In order for an invention to be patentable, it must be new. But the term "new" has a particular meaning under U.S. patent law as it was revised in 2011. A person shall be entitled to a patent unless (1) the subject matter was publicly disclosed (verbal or written publications, public uses, sales, and the like) anywhere in the world before the effective filing date of the claimed invention, (2) the subject matter was described in a U.S. Patent, U.S. Patent Application, or PCT Patent Application designating the U.S. before the effective filing date of the claimed invention.
Several exceptions to the law above exist. For example, a one-year grace period is provided for inventors who make the public disclosures noted above. In addition, subject matter that was directly or indirectly described by an inventor or joint inventor in a U.S. Patent, U.S. Patent Application, or PCT Patent Application will not be considered to be prior art against the patent application. This is effective for patent applications that are commonly owned by two or more entities, as well as joint applicants under a Joint Research Agreement.

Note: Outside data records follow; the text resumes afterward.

Neural-network predictions for possibly hypothetical materials.

Mg(0001)/CaWO<sub>4</sub>(001) (scheelite structure) interface / ML-r²SCAN+rVV10 with HSE06 band edges / electron barrier: 0.65 eV
Ru(0001)/Sr<sub>2</sub>TiO<sub>4</sub>(001) (K2NiF4 structure) interface / ML-r²SCAN+rVV10 with HSE06 band edges / electron barrier: 0.83 eV
Tl(0001)/CaO(110) (rock salt structure) interface / ML-r²SCAN+rVV10 with HSE06 band edges / electron barrier: 2.03 eV
Ni(111)/BaF<sub>2</sub>(111) (fluorite structure) interface / ML-r²SCAN+rVV10 with HSE06 band edges / electron barrier: 3.40 eV
Mo(110)/GaN(11−20) (wurtzite structure) interface / ML-r²SCAN+rVV10 with HSE06 band edges / electron barrier: 1.01 eV
Sb(0001)/ThO<sub>2</sub>(110) (fluorite structure) interface / ML-r²SCAN+rVV10 with HSE06 band edges / electron barrier: 4.56 eV
Sb(0001)/YTaO<sub>4</sub>(010) (M′-fergusonite structure) interface / ML-r²SCAN+rVV10 with HSE06 band edges / electron barrier: 1.52 eV
Sn(100)/LaGaO<sub>3</sub>(100) (orthorhombic perovskite structure) interface / ML-r²SCAN+rVV10 with HSE06 band edges / electron barrier: 1.71 eV
Cr(110) on BiOCl(001) (matlockite structure) / ML-r²SCAN+rVV10 with HSE06 band edges / electron barrier: -0.05 eV
Au(111) on LiF(001) (rock salt structure) / ML-r²SCAN+rVV10 with HSE06 band edges / electron barrier: 6.63 eV
CuPd(110) on Ca-ended CaTiO3(010) (orthorhombic perovskite structure) / ML-r²SCAN+rVV10 with HSE06 band edges / electron barrier: 1.50 eV
Cr(110)/ThO<sub>2</sub>(110) (fluorite structure) interface / ML-r²SCAN+rVV10 with HSE06 band edges / electron barrier: 2.03 eV
Al(001)/YF<sub>3</sub>(001) (β-YF3 structure) interface / ML-r²SCAN+rVV10 with HSE06 band edges / electron barrier: 3.52 eV
In(101)/CaCO<sub>3</sub>(10−14) (calcite structure) interface / ML-r²SCAN+rVV10 with HSE06 band edges / electron barrier: 3.27 eV
Sn(100)/ZrSiO<sub>4</sub>(101) (zircon structure) interface / ML-r²SCAN+rVV10 with HSE06 band edges / electron barrier: 2.75 eV
Mo(110)/SnO<sub>2</sub>(110) (rutile structure) interface / ML-r²SCAN+rVV10 with HSE06 band edges / electron barrier: -0.38 eV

Estimates, from a fitted model

Columns: ML-estimated band-gap energy [eV]; ML-estimated highest zone-centre phonon frequency [cm⁻¹]; ML-estimated volume per atom [Å³]; ML-estimated melting point T_m [K]; ML-estimated optical dielectric constant
Cs3Ta3(BO6)2 | 4.10, 1268, 14.3, 1618, 3.9
LaTlGeO4 | 3.77, 775, 16.6, 1361, 4.1
Ba0.15Ge0.85O | 2.77, 694, 16.9, 1123, 5.0
BaZrS1.4Se1.6 | 1.46, 357, 26, 1705, 8
SrGa2Se4 (strontium selenogallate) | 2.93, 287, 27, 1290, 5.7
tetragonal Al1.9In0.1PAs (space group I-42d) | 2.21, 440, 22, 1922, 7.8
P2S5 (phosphorus pentasulfide) | 3.08, 631, 25, 549, 4.8
CsLaZn2CdS5 | 3.10, 361, 25, 1458, 5.0
BaBi0.94Sb0.06ClO2 | 3.57, 599, 22, 1303, 3.9
LaAgTe2 (lanthanum silver telluride) | 1.18, 142, 30, 1443, 10
HoLa(FeO3)2 | 2.03, 666, 11.8, 1953, 5.4
GaP0.8Sb0.2 | 1.79, 369, 22, 1407, 10
Li0.02Tl0.98S (lithium thallium sulfide) | 1.12, 323, 26, 803, 9
EuErCuO3 (europium erbium copper oxide) | 2.04, 555, 14.7, 1808, 5.2
InHg4As1.3Br4.7 | 2.20, 246, 30, 599, 5.6
hexagonal Mg3AsS4Cl (space group P63mc) | 3.10, 439, 22, 1141, 4.5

It does not matter when the invention was made, or whether the printed publication or public use was by the inventor himself/herself or by someone else. If the inventor describes the invention in a printed publication or uses the invention publicly, or places it on sale, he/she must apply for a patent before one year has gone by. Otherwise any right to a patent will be lost. In addition, the inventor must file on the date of public use or disclosure in order to preserve patent rights in many foreign countries.